Heating effect of electric current

Question

I know that

$$H=I² rt$$

I also know it's mathematical derivation , but I can't understand that how the heat is proportional to current squared what must be the logic behind it. I can prove it mathatically but not logically

Answer 1

Drude model view
Let us consider the simplest Drude-like model: electrons are accelerated by electric field $\mathbf{E}$ during time $\tau$ and then lose all their kinetic energy from collisions with the lattice. Between the collisions the electron velocity is governed by Newton's equation: $$m\dot{v}=-eE,$$ so that the average electron velocity is $$v_d = \frac{eE\tau}{m}$$ (I ignore inessential factors and signs.) The electric current density then can be written as: $$j=env_d=\frac{e^2n\tau}{m}E=\sigma E,$$ where $n$ is the electron concentrations and $\sigma$ is the conductivity.
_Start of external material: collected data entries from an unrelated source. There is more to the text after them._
Computed values

Crystal, Space group, Method, Volume [Å^3/atom], measured
stolzite (lead tungsten oxide), -, SCAN, 14.9, "volume 14.87 Å³/atom (1 K, diffraction)"
FeSi-type PdGa, -, revPBE, 15.6, "volume 14.68 Å³/atom (295 K, diffraction)"
tetragonal CeC2, I4/mmm, LDA, 14.0, volume 16.21 Å³/atom (diffraction)
Rb4Ge(P2S6)2, C2/c, r2SCAN+rVV10, 26.8, "volume 27.35 Å³/atom (293 K, diffraction)"
gamma-copper monoiodide, -, r2SCAN-L, 27.7, volume 29.08 Å³/atom (diffraction)
TmNi2B2C (thulium nickel borocarbide), I4/mmm, BEEF-vdW, 10.8, -
scheelite strontium tungsten oxide, I41/a, r2SCAN+rVV10, 14.4, -
1T-HfTe2, P-3m1, SCAN, 31.6, -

This is trivially scaled to a cylindrical wire to produce the Ohm's law, $I= V/R$ (see, e.g., here).

Now, in every collision event the electron loses energy $\frac{mv_d^2}{2m}$, so that the energy lost in the unit volume of the material per unit time is $$w=\frac{mv_d^2}{2m}n/\tau = \frac{e^2n\tau}{m}E^2=\sigma E^2=jE=\frac{j^2}{\sigma},$$ which is the desired result.
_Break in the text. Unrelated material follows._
| Crystal | Symmetry | Functional | Density [g/cm³] | Energy above the convex hull of competing phases [meV atom⁻¹] | Cohesive energy [eV atom⁻¹] | measured |
|---|---|---|---|---|---|---|
| orthorhombic MoBi₂O₆ | Aea2 | r²SCAN | 7.99 | -22 | 4.77 | MoBi2O6 (koechlinite, Pca21): density 8.29 g/cm³ (calculated from X-ray cell) |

As I said before, I am sloppy with the factors and the signs, given the simplicity of the model: it is easily generalized to include distribution of velocities and collision times. Even better the same ideas are implemented via the kinetic equation description. But in a nutshell there is no more to it.

Maxwell equations view
Another way is simply to follow the derivation of the Poynting theorem (see, e.g., here), where the term $\mathbf{j}\cdot\mathbf{E}$ emerges in the energy balance, under rather general conditions.

Work over the circuit
Another approach is to consider the work done by the current: moving one charge over the circuit gives work $qV$, whereas the total number of charges that complete the circuit in a unit of time is $I/q$ (by the definition of current). Hence the work done by all these charges per unit time is $$W=qV\times \frac{I}{q}=IV =I^2R$$ (where the latter equality works, if the Ohm's law apply).

Answer 2

1. Power $P$ is the rate of doing work (watts = J/s)

2. The potential difference $V$ across the resistor is the work required per unit charge to move the charge through the resistor (J/C).

3. Current $I$ is the rate at which charge is moved through the resistor (C/s).

4. Then, $P=VI$ (J/s)

5. From Ohm's law $V=IR$.

6. Substituting for $V$ in (3), $P=I^{2}R$

7. Finally, for the total heat generated by the resistor for time $t$, $P=I^{2}Rt$.

If you understand 1-5, then 6 simply follows from the math.

Hope this helps.